Once you have checked the records that follow, state how many of their lines hold "axes", giving the number only.
*** Opening Dataset records ***
Simulation summary

Crystal  Symmetry  System  Functional  Electron affinity [eV]
AgBiSF2  Cmcm  (100) surface, 3.8 Å film  DFT (PBEsol)  3.39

Calculated properties

GGA-PBEsol run on PdSn3 (Pmmn, No. 59), +1% biaxial strain in the (001) plane, other dimensions held finished: energy relative to the unstrained cell = 1.987 meV/atom, mean in-plane stress, positive in tension = 1.395 GPa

Compound	Space group	experiment	Functional	Computed HISS band gap [eV]	Offset of the lowest direct gap above the band gap calculated with HISS [eV]
chalcopyrite copper gallium disulfide	-	band gap = 2.4 eV (chalcopyrite, direct)	HISS	2.73	0.00
ordered BiIn0.5Al0.5Se3	R3m	-	HISS	1.29	0.07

First-principles data

We ran the study of a defect (r2SCAN+rVV10, against HSE06's band edges, with one trapped carrier's self-interaction removed) on the N interstitial ($\mathrm{N_{i}}$) in ordered In$_{0.875}$Al$_{0.125}$As (F$\bar{4}$3m, no. 216) and found that its mid-gap defect formation energy in the most favourable chemical-potential limit is 4.19 eV and its formation energy of the interstitial with the Fermi level at midgap, referenced to the pure element is 2.05 eV.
DFT results

Within transition-state theory on r²SCAN+rVV10, the reaction [C2H5S]* + Hf(NMe2)4 → NMe2* + [C2H5S]Hf(NMe2)3 (Hf(NMe2)4 = tetrakis(dimethylamido)hafnium) at a full inhibitor layer of ethanethiol (bound by EtSH → C2H5S* + ½ H2; 6.1 per nm²), less one molecule per cell, on Cu(111) (clean surface) (10 Pa gas pressure, 1.48 nm² cell) (remark: not checked against measurements; from a constrained structure, not a true saddle; with estimated vibrations) is found to have a log10(ν / s⁻¹) of the reaction out of the adsorbed state at 250 °C of 9.9 and a log10[k(250 °C)/s⁻¹] for the adsorbed precursor state reacting of -8.2.
aqueous Si-O scission with H2SO4 as the etching species (Si(OSiH3)F2-OSiH3 cluster for SiO2) (associative reaction path, 1 M etchant as a preformed complex, 3 added explicit waters) was studied in ωB97M-V/C-PCM//B3LYP-D4 (remark: this method missed its lab check), where its effective activation Gibbs energy at 25 °C (maximum rise above the lowest preceding minimum, reactants included) equals 72.9 kJ mol⁻¹ and its log10 of the per-bond transition state theory rate in s⁻¹ at 25 °C with 1 M preformed etchant complex equals 0.0.
The point defect C_{O} in HfO2 in #29 (charge +3, spin 1/2, on the O site with 4 Hf at a mean 2.18 Å, about C1 symmetry, nucleus: Hf with 7 O at 2.02 to 2.28 Å, 3.21 Å from the atom with the most spin) was studied in PBEsol on HSE06 geometries (remark: the electron may be partly the host's own; the isotropic part lacks core polarization), where its ¹⁷⁷Hf Fermi contact hyperfine interaction equals 33.9 MHz and its dipolar ¹⁷⁷Hf hyperfine coupling constant T (A∥ = a_iso + 2T) equals 2.12 MHz.
An In atom (bonded to 5 O at 2.07 to 2.21 Å) in amorphous InGaZnO4 of low density (5.53 g/cm³) (defect-free, quenched sample 3) was studied in r²SCAN with semicore states (remark: such values missed their lab check, which had only other elements; a learned potential made the glass), where its indium-115 quadrupolar coupling C_Q equals 331 MHz.
substitutional Pt at a top-layer Si site of the Si-terminated IrSi(011) surface (axes chosen so that b < a < c) was studied in r²SCAN+rVV10 on rescaled rev-vdW-DF2 geometries (remark: the same calculation in rev-vdW-DF2 missed its lab check on pure metals), where its energy to replace one silicon atom with platinum using the elemental solids as reservoirs equals 2.17 eV.
Ti(NH)I(ads) → TiI(ads) + NH(ads) on mixed-terminated (N/Ti) TiN(100) was studied in harmonic transition-state theory on optB88-vdW//rev-vdW-DF2 (remark: the same calculation in rev-vdW-DF2 missed its lab check on barriers), where its lg(k_fwd/s⁻¹) at 200 °C equals -14.2, its lg(k_fwd/s⁻¹) at 300 °C equals -9.5, its lg(k_fwd/s⁻¹) at 400 °C equals -6.2 and its lg(k_rev/s⁻¹) at 300 °C, site-normalised, unit coverages equals 10.7.
the third transition state in the aqueous cleavage of the Si-Sb bond of SiH2(OH)-SbH2 (a cluster model of antimony-doped silicon) by HF2⁻ (3 further explicit waters, etchant at 1 mol/L, associative path; at this point: H transfer) was studied in B3LYP-D4/C-PCM, where its r(Si–Sb_leaving) equals 4.175 Å and its imaginary frequency (absolute value) equals 1321 cm^-1.
Within DLPNO-CCSD(T)/CBS//B3LYP-D4 plus ωB97M-V/SMD solvation, HCl + Si(NH2)4 → NH3 + SiCl(NH2)3 (in water) (in pure water, 1 M undissociated molecules, continuum solvation only) (remark: checked against only a few measurements) is found to have a ΔrG(25 °C) of -54.5 kJ mol⁻¹.
a free-standing (111) slab of polar orthorhombic (Pca21) ZrO2 with 5 cation layers (polarization along c, per 46 Å² cell: 3 H2O on each side, 1 H⁺ removed from the positive side and added to the negative side) was studied in r²SCAN+rVV10 (remark: not checked against measurements), where its average M–(μ_2-OH) bond length at the P− surface equals 2.20 Å, its average QTAIM charge of OH with 2 cation neighbors at the surface with negative polarization charge equals -0.70 e, its average M–H2O bond length for H2O attached to 1 metal center at the P− surface equals 2.37 Å and its average Bader charge of H2O coordinated to 1 cation on the negatively polarized surface equals 0.01 e.
a two-atom system of uncharged Na and Ga in free space (lowest-energy electronic solution found) was studied in scalar-relativistic r²SCAN, where its energy spacing of the two most stable electronic configurations identified at an interatomic distance of 1.5 Å equals 0.63 eV, its energy spacing of the two most stable electronic configurations identified at an interatomic distance of 1.6 Å equals 0.51 eV, its energy spacing of the two most stable electronic configurations identified at an interatomic distance of 1.8 Å equals 0.22 eV, its energy spacing of the two most stable electronic configurations identified at an interatomic distance of 2 Å equals 0.08 eV, its energy spacing of the two most stable electronic configurations identified at an interatomic distance of 2.2 Å equals 0.36 eV and its energy spacing of the two most stable electronic configurations identified at an interatomic distance of 2.4 Å equals 0.40 eV.
a superlattice of alternating (110) layers of perovskite SrTiO3 and CaHfO3 (1 and 1 cation planes in turn, stress-free, space group Ccc2, pseudocubic axes a ≤ b) was studied in DFT (PBEsol) (remark: not checked against measurements; the cell is polar, so this may be a frozen ferroelectric's response; omits the quantum motion that keeps real SrTiO3 non-polar), where its ionic dipole moment per unit volume from formal charges equals 26.2 μC/cm².
Within ωB97M-V//r²SCAN+rVV10, the etch step (*Si)SiHF2 + HF(g) + H2O(g) → *SiH + H2O(g) + SiHF3(g) (HF breaking the last Si-Si back bond, with H2O as the proton's relay) on Si(111) with one H on each top Si atom (1.15 nm^2 surface supercell) (remark: r2SCAN+rVV10 missed its lab check on barriers) is found to have a barrier height measured from the adsorbed state of 1.17 eV, a transition state energy with respect to the separated reactants of 0.38 eV and a reverse barrier from the adsorbed products of 2.18 eV.
Within r²SCAN-D4/SMD//B3LYP-D4, the reaction of the silicon oxynitride model cluster Si(OSiH3)2(NH2)-NHSiH3 with aqueous F⁻ to break the Si–N bond (1 M etchant, 3 more waters treated explicitly, associative channel) (remark: this method missed its lab check; in ωB97M-V/SMD it lies below a neighboring minimum, so is no barrier from that side) is found to have a relative Gibbs energy of TS4 (hydrogen transfer, 25 °C, separated reactants taken as zero) of 30.8 kJ mol⁻¹ and a Gibbs energy change from the isolated reactants to the fifth transition state (H transfer) at 25 °C of 39.2 kJ mol⁻¹.
Within r²SCAN with HSE06 band edges, the point defect Ag_{Si} in sinoite (Si2ON2) is found to have a max. stable charge state q of 1 e and a lowest stable charge state q of -3 e.
the dipolar dissociation (DD) channel e⁻ + SiCl3(SH) → [SH]⁻ + [SiCl3]⁺ + e⁻ (gas phase) was studied in PBE0-D3(BJ)//ωB97X-D3(BJ) (remark: not checked against measurements), where its thermochemical threshold Eth(0 K) equals 9.47 eV.
interstitial Li in amorphous La2O3 (in the +1 charge state, mean over the most stable site of each cell) was studied in r2SCAN meta-GGA (remark: this method missed its lab check; a learned potential made the glass), where its first-neighbour distance of the Li atom equals 1.86 Å.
First-principles data

## Y5InN6 in P2/m, monoclinic
GGA-PBEsol results
heat of formation: -1.5 eV/atom

## lithium aluminium oxide (LiAlO2) in I-42d, tetragonal
BLYP results
remark: doubtful: it includes the strain energy of another functional's geometry
heat of formation: -3.0 eV/atom
measured: LiAlO2 (P41212): formation enthalpy -1190 kJ/mol (298 K, Kubaschewski's thermochemical tables)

{"formula": "initially clean amorphous InGaZnO4 after adsorption of 6.0 HBr/nm²", "case": "surface unit cell of 1.16 nm²", "xc": "r2SCAN+rVV10", "remark": "a rebuilt layer, which a real surface needn't reach; from a provisional projection; one patch of a glass that a learned potential made", "mean ICOHP of the intact back bonds to O before the modification (surface In bonded to 1 Br of the added atoms) [eV]": -4.43, "mean ICOHP of the intact back bonds to O after the modification (surface In bonded to 1 Br of the added atoms) [eV]": -3.52}
{"formula": "Ni substituting for Si at the asymmetric 104° grain boundary (2 -3 5)/(-1 0 -1) in MnP-type NiSi", "case": "energetically preferred among the arrangements tried, N_antisite/A = 6.33 nm⁻²", "xc": "DFT-PBEsol", "remark": "not checked against measurements; may depend on the cell's size", "segregation energy from a substitutional site in bulk NiSi (negative if bound) (mean per antisite atom) [eV]": -1.33}
{"formula": "cyclo[CCHCHCHCH]* → cyclo[CCCHCHCH]* + H* on Al/Sc-terminated Al3Sc(111)", "xc": "harmonic transition-state theory on rev-vdW-DF2", "remark": "this method missed its lab check on barriers", "log10 of the forward rate constant in s⁻¹ (200 °C)": 0.8, "log10 of the forward rate constant in s⁻¹ (300 °C)": 3.0, "log10 of the forward rate constant in s⁻¹ (400 °C)": 4.5, "log10 of the backward rate constant in s⁻¹ (300 °C, per site at unit coverages)": 1.3}
{"formula": "the aqueous conversion of [Ce(C2H4NO2)2(H2O)5]⁺ (tricapped trigonal prismatic, doublet, ligand bound by 2 amine N and 2 carboxyl O) to [Ce(C2H4NO2)2(H2O)6]⁺ (capped square antiprismatic, doublet, ligand bound by 1 amine N and 2 carboxyl O)", "case": "balanced by liquid water; ligand, in any protonation state: glycinate", "xc": "PBE0-D3(BJ)/SMD//B3LYP-D4 with no outer waters", "remark": "not checked against measurements", "standard Gibbs energy change at 25 °C [kJ/mol]": 8.0}
{"formula": "amorphous In-Ga-Zn oxide (In:Ga:Zn = 1:3:6)", "case": "In atom (neighbours O at 2.03, 2.11, 2.14, 2.19 and 2.41 Å; nearest metal Ga at 3.18 Å; 4.86 Å from the defect) at an O vacancy (charge +1; the missing O was bonded to 2 Ga and 2 Zn; nearest metals Ga at 1.8 Å, Zn at 2.2 Å, Zn at 2.4 Å, Ga at 3.0 Å and Zn at 3.1 Å)", "xc": "LAK on r2SCAN geometries", "remark": "not checked against measurements; a learned potential made the glass; it may ionize in a larger cell; the isotropic part lacks core polarization; this form is never the stable one in HSE06", "isotropic ¹¹⁵In hyperfine coupling [MHz]": 141, "principal ¹¹⁵In hyperfine value (smallest in size) [MHz]": 138, "principal ¹¹⁵In hyperfine value (middle in size) [MHz]": 138, "principal ¹¹⁵In hyperfine value (largest in size) [MHz]": 145}
{"formula": "cubic BN", "case": "boron–nitrogen divacancy (V_{B}–V_{N}), lowest-energy configuration for each charge state", "xc": "DFT-r2SCAN", "remark": "not checked against measurements", "lowest principal value of the elastic dipole (positive if it expands the crystal) (charge 0) [eV]": -3.0, "middle principal value of the elastic dipole (positive if it expands the crystal) (charge 0) [eV]": 15.0, "highest principal value of the elastic dipole (positive if it expands the crystal) (charge 0) [eV]": 15.0}
{"formula": "amorphous SiOCN with 11 at.% H (Si40O40N18C10H14 model)", "case": "one NH3 molecule, at one cell's bottleneck, in a ring of 8 Si, 1 C, 2 N and 5 O atoms, centred 2.03 Å from the nearest atom of the undisturbed glass, closest contact H to H 2.07 Å", "xc": "rev-vdW-DF2 on r2SCAN+rVV10 geometries", "remark": "not checked against measurements; the glass is a bond-switching model", "barrier to permeation (highest point of the easiest path through the glass, relative to the free gas) [eV]": 0.27, "barrier to diffusion (highest point of the easiest path through the glass, relative to the lowest site) [eV]": 0.97}
{"formula": "bare C54-TiSi2(001)", "case": "inhibitor layer of butylphosphonic acid (bound by BuPO3H2 → PC4H10O3* + H*), 1.57 nm² cell", "xc": "rev-vdW-DF2//r2SCAN+rVV10", "remark": "r2SCAN+rVV10 missed its lab check on layers' densities and losses; sensitive to the site; the slab has a lower form", "reaction energy per added molecule (from 3.8 to 4.5 per nm²) [eV]": -1.05}
{"formula": "gaseous NiBr", "case": "name: nickel monobromide", "xc": "B2GP-PLYP-D3(BJ)//ωB97X-D3(BJ)", "remark": "not checked against measurements; a ground state's spin is unsure", "adiabatic ionization energy [eV]": 9.56}
{"formula": "surface reaction CH3OH_ads → CH3_ads + OH_ads on CoSi2(111), Si termination", "xc": "rev-vdW-DF2", "remark": "this method missed its lab check", "activation barrier from the adsorbed reactant [eV]": 1.13, "energy of the transition state relative to the gas-phase reactant [eV]": 0.58}
{"formula": "a-Ga2O3:O_i", "case": "peroxo species when q = 0, r(O–Ga) = 1.92, 2.08 Å and, for the partner atom, r(O′–Ga) = 1.89, 2.10 Å", "xc": "HSE06 (relaxed in HSE06)", "remark": "a learned potential made the glass; not checked against measurements, and a related check on crystals missed; the RPA puts such levels lower in energy; one site in one model; includes a lasting rearrangement of the glass", "transition level below conduction band (0/-2) [eV]": 1.69}
{"formula": "the reactant complex of the gas-phase oxidative addition Ru(CO)3 + HCl → RuHCl(CO)3", "case": "singlet", "xc": "ωB97M-V//ωB97X-D3(BJ)", "remark": "not checked against measurements", "enthalpy at 298 K relative to the separated reactants [kJ/mol]": -65.7}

DFT results

formula; space group; system; theory; calculated band gap [eV]; measured
Al2InSb3; Imm2, no. 44; -; HSE06@PBE; 1.49; -
PdLi2O2; Immm, no. 71; -; r²SCAN0; 4.17; -
Zr2HfPb3O9; P3m1, no. 156; +3% biaxial strain parallel to (0001); HSE06@PBE; 4.03; -
tetragonal WO3; P4/nmm, no. 129; -; PBE0@PBE; 2.83; WO3 (P21/c): band gap = 2.8 eV (approximate)
RbH; Fm-3m; on the lattice of KH; HSE03; 3.47; -
Pt4Sn3Si3; P-6m2; -; vdW-DF-C09; 0.00; -
Ge2CdZnO4; Cm, no. 8; -; HSEsol; 1.77; -
OsCaO2S; P4/mmm, no. 123; -; AM05; 0.00; -
GaAl2P3; C2221; -; PBE0@PBE; 2.90; -
Hf2Ge; I4/mcm; -1.5% biaxial strain in the (100) plane; DFT-PBE; 0.00; unstrained Hf2Ge (I4/mcm): band gap = 0 eV (metallic, no gap)
Sn2Cu3Ag3; Pm, no. 6; -; PBEsol+D3; 0.00; -
TlGeI3; R3m, no. 160; -0.8% [0001] uniaxial strain; DFT-PBEsol; 0.39; -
crystal & symmetry & functional & formation enthalpy [eV atom⁻¹] & observed \\
\hline
ZnAlCrO4 & No. 74 & r²SCAN+U & -2.62 & - \\
GeSe & No. 186 & r²SCAN+rVV10 & -0.12 & GeSe (Pnma): formation enthalpy = -50.3 kJ/mol (298.15 K) \\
Computed values

Formula, Symmetry, System, Method, Remark, Result, experimental value
Sr2Ag2PSb, P-6m2, -, r2SCAN, -, density of states within about 0.2 eV of the Fermi level 0.013 states/eV per atom, -
WO2, Pbcn, -, HSE06, -, calculated band gap 0.00 eV, -
Cr3Ir, Pm-3m, -, LDA, -, density of states within about 0.2 eV of the Fermi level 1.242 states/eV per atom; mean Fermi velocity 4.225 10⁵ m/s; shear modulus (Hill average) 129.9 GPa; Young's modulus (Hill average) 345.3 GPa; elastic constant C11 446.0 GPa; elastic constant C12 281.8 GPa, -
GaB5P6, P3m1, +1.5% biaxial strain in the (10-10) plane, MS-B86bl, -, density of states within about 0.4 eV of the Fermi level 0.072 states/eV per atom, -
cadmium nitride, P-3m1, -, HSE12s, -, calculated band gap 0.00 eV, -
CaPtInSn, Cmc2_1, P = 2 GPa, PET-MAD-S 1.6 (machine-learned potential), -, shear modulus (Hill average) 36.52 GPa; Young's modulus (Hill average) 94.14 GPa; Poisson's ratio (Hill average) 0.289; longitudinal speed of sound in a polycrystal 3.740 km/s; transverse speed of sound in a polycrystal 2.038 km/s; elastic Debye temperature 241.1 K, -
8H-zinc sulfide, -, +1.2% isotropic strain within the (11-20) plane, MACE-MPA-0 (machine-learned potential), -, volume 20.5 Å³ per atom, "unstrained ZnS (8-layer polytype, P63mc): volume 19.71 Å³/atom (diffraction)"
LaZnAg3Si2, Amm2, -, vdW-DF-C09, doubtful: it includes the strain energy of another functional's geometry, formation energy -0.35 eV per atom, -
SbNi2GaO6, R3, -, HSE06, -, electron effective mass 0.32 electron masses, -
BaMg5Cd2, Immm, -, MACE-MPA-0 (machine-learned potential), -, bulk modulus 29 GPa, -
tungsten carbide, I4_1/amd, -, r2SCAN, -, density of states within about 0.2 eV of the Fermi level 0.416 states/eV per atom, -
TaNb2WTe8, P-6m2, -, r2SCAN+rVV10, -, density 8.024 g/cm³; mean distance to the nearest neighbour 2.782 Å; lattice constant a 3.651 Å; lattice constant c 28.17 Å; mean distance from the Te site to its 3 nearest neighbours 2.782 Å, -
When Ga4PAs3 (alloy, F-43m) is measured, the band gap is 1.72 eV (film, photoluminescence). Ga4PAs3 (space group Amm2, #38) (+3.6% [100] uniaxial strain, lateral dimensions fixed) was studied in HSE06@PBE, where its theoretical bandgap energy equals 0.73 eV. Within DFT-PBE, TiPtNi2Si4 (space group Pm, #6) (in the unit cell of ZrPtNi2Si4) is found to have a theoretical bandgap energy of 0.00 eV. HfTiB2 (space group Pmn21, #31) was studied in DFT-PBEsol, where its theoretical bandgap energy equals 0.00 eV. When unstrained C (diamond, Fd-3m) is measured, the band gap is 5.4 eV (298 K). carbon (C) (space group Fd-3m, #227) (ε_biax = +3% in the (001) plane, all other strains zero) was studied in r2SCAN+D3(BJ)-ATM, where its theoretical bandgap energy equals 3.47 eV. Within DFT-PBEsol, CsVBr3 (space group P63/mmc, #194) (biaxial ε_∥ = +4.5%, (10-10) plane) (remark: not the ground state) is found to have a theoretical bandgap energy of 0.62 eV. Within HSEsol, Mg2AsCl (space group R3m, #160) (+2.25% [0001] uniaxial strain, lateral dimensions fixed) is found to have a theoretical bandgap energy of 0.54 eV. Within DFT-PBE, BaSrSi4 (space group I-4m2) (-0.75% biaxial strain in the (001) plane) is found to have a theoretical bandgap energy of 0.00 eV. Within DFT (LDA), a sheet of In6Se5S (-1.2% biaxial strain in its plane) is found to have a theoretical bandgap energy of 1.96 eV.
Computed values

formula & symmetry & case & theory & remark & result & observed \\
\hline
orthorhombic Pd$_{2}$In & Pnma & (1 0 0) face, d$_{slab}$ = 11.3 Å & WC & - & near-Fermi-level density of states (DOS, window half-width ≈ 0.2 eV) 0.400 states/eV per atom & - \\
In3P2As & P63mc & (10-10) surface, 3.6 Å film & HSE06 hybrid DFT & - & calculated lowest direct bandgap 2.328 eV & - \\
monoclinic Ba$_{2}$LaHfO$_{6}$ & C2/m & Nb on the Hf site (NbHf), site fraction 1/4 & r2SCAN+D3(BJ)-ATM+SOC & - & near-Fermi-level density of states (DOS, window half-width ≈ 0.4 eV) 0.780 states/eV per atom & - \\
orthorhombic Nb$_{6}$Mo$_{5}$Al & Immm & - & DFT (PBEsol) & - & bulk modulus 216 GPa & - \\
orthorhombic ZrTa$_{2}$MoS$_{8}$ & Pmm2 & - & r2SCAN+rVV10 & - & formation energy per atom -1.28 eV atom⁻¹ & - \\
MgZrSn & - & (001) film, about 8 Å thick (on the ordered crystal's own axes), with Si for the outermost Sn & TM & - & calculated electronic band gap 0.00 eV & - \\
rhombohedral Eu$_{2}$PBr & R$\bar{3}$m & (11$\bar{2}$0) face, d$_{slab}$ = 4.2 Å & DFT (PBEsol) & - & ionization energy 2.58 eV & - \\
trigonal Hf$_{2}$TaSnS$_{8}$ & P3m1 & neutral S vacancy defect (VS) (site 7 of 8), cell size N$_{atoms}$ = 48 & optB88-vdW & - & near-Fermi-level density of states (DOS, window half-width ≈ 0.4 eV) 0.300 states/eV per atom & - \\
orthorhombic As$_{2}$Se$_{3}$ & Pnma & - & HSE06 hybrid DFT & - & V/N 26.8 A^3/atom & As2Se3 (P21/c): volume 25.62 Å³/atom (diffraction) \\
orthorhombic WPt$_{5}$ & Cmmm & (1 0 0) face, d$_{slab}$ = 3.9 Å & HISS & doubtful: it includes the strain energy of another functional's geometry & surface formation energy 2.22 J/m2 & - \\
monoclinic ScO$_{2}$ & C2/m & (0 1 0) face, d$_{slab}$ = 5.0 Å & r2SCAN meta-GGA & - & surface formation energy 1.64 J/m2 & - \\
monoclinic CuZnF$_{5}$ & C2/c & O on the F site (OF) (site 1 of 3), site fraction 1/20 & vdW-DF2 & not the ground state; doubtful: it includes the strain energy of another functional's geometry & substitution energy 2.53 eV & - \\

Simulation summary

- bare m-WO₃(001) with adsorbed SiCl₄, not dissociated, surface concentration 0.92E14 cm-2: r2SCAN+rVV10 (remark: not checked against measurements) adsorption energy E_ads (negative = exothermic) -0.55 eV
- amorphous In-Ga-Zn oxide (In:Ga:Zn = 1:1:4), In atom (bonded to 5 O; 3.36 Å from the defect) at an O vacancy holding one H (charge -1; as H on metal; the missing O was bonded to 1 In and 3 Zn; nearest metals Ga at 1.5 Å, In at 1.8 Å, Zn at 2.5 Å, Zn at 2.6 Å and Zn at 3.3 Å): r²SCAN (remark: such values missed their lab check, which had only other elements; a learned potential made the glass; metals trap two of the electrons, and in HSE06 such forms are almost never as stable as charge +1) indium-115 quadrupolar coupling C_Q -161 MHz, quadrupole asymmetry parameter η 0.78
- InGaZnO₄ (amorphous), Ga atom (with a share of the trapped electrons; neighbours O at 1.82, 1.87 and 1.94 Å; nearest metal In at 2.57 Å; 2.69 Å from the defect) at an O vacancy holding one H (charge -1; as H on metal; the missing O was bonded to 1 In, 1 Ga and 2 Zn; nearest metals Zn at 1.9 Å, Zn at 2.1 Å, In at 2.7 Å, Ga at 2.7 Å and Zn at 3.1 Å): HSE06 on r2SCAN geometries (remark: such values missed their lab check; a learned potential made the glass; metals trap two of the electrons, and in HSE06 such forms are almost never as stable as charge +1; the sign means little, as η is near 1) NQCC C_Q for Ga-71 -21.3 MHz, quadrupole asymmetry parameter η 0.89
- atomic O coadsorbed with 12.5 preadsorbed CO per nm² on Mo(110), supercell area of 1.12 nm²: rev-vdW-DF2 nearest-neighbour O_ads–Mo_surf distance 1.97 Å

Simulation summary

Calculations on Ra$_3$Er$_4$O$_9$ (space group R$\bar{3}$, no. 148) with DFT-HSE06 (remark: 4f levels left out) yield a calculated bandgap energy of 4.67 eV.

Calculations on Li2SnSe3 (space group P6322) with DFT-HSE06 yield a calculated bandgap energy of 0.00 eV.

Calculations on Li$_3$AlGeO$_5$ (space group Cm, no. 8) with DFT-HSE06 yield a calculated bandgap energy of 5.89 eV.

With DFT-HSE06, we obtain for NaAg2PS4 (space group I222) a calculated bandgap energy of 1.60 eV.

Calculations on YPt$_2$Al (space group Fm$\bar{3}$m, no. 225) with DFT-r2SCAN yield a calculated bandgap energy of 0.00 eV.

Calculations on KBiSI2 (space group P21/m) with DFT-r2SCAN yield a calculated bandgap energy of 1.67 eV.

Calculations on ZrTaRu2Sb2 (space group I-42d) with DFT-PBE yield a calculated bandgap energy of 0.00 eV.

Calculations on cubic perovskite cesium cadmium fluoride with DD-r2SCANH with spin-orbit coupling yield a calculated bandgap energy of 8.25 eV.

Calculations on InGaTe$_2$ (space group C2/m, no. 12) with DD-r2SCANH with spin-orbit coupling yield a calculated bandgap energy of 1.11 eV.

Calculations on Na$_4$FeOF$_4$ (space group I4/mmm, no. 139) with DFT-r2SCAN yield a calculated bandgap energy of 0.64 eV.

Calculations on CuFeO$_2$ (space group I$\bar{4}$2d, no. 122) with r2SCAN+U yield a calculated bandgap energy of 0.31 eV. In experiments on CuFeO2 (R-3m), the band gap is 1.5 eV (p-type).

Calculations on YAlCl6 (space group P312) with DFT-HSE06 yield a calculated bandgap energy of 5.70 eV.

Calculations on rhombohedral Sb$_2$Se$_3$ (space group R$\bar{3}$m, no. 166) with DFT-r2SCAN yield a calculated bandgap energy of 0.40 eV. In the lab, Sb2Se3 (phase not stated) shows a band gap of 1.2 eV (direct, approximate value).

Calculations on MnF$_2$ (space group Pmn2$_1$, no. 31) with r2SCAN+U yield a calculated bandgap energy of 3.91 eV. Experimentally, MnF2 (rutile, P42/mnm) has a band gap of 9.0 eV.

With HSE06+D3, we obtain for SrPbI$_2$F$_2$ (space group P4/nmm, no. 129) a calculated bandgap energy of 2.95 eV.

With DFT-r2SCAN, we obtain for KBaMn$_2$Bi$_3$ (space group I4/mmm, no. 139) a calculated bandgap energy of 0.00 eV.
*** Closing Dataset records ***
*Solved problem:*
3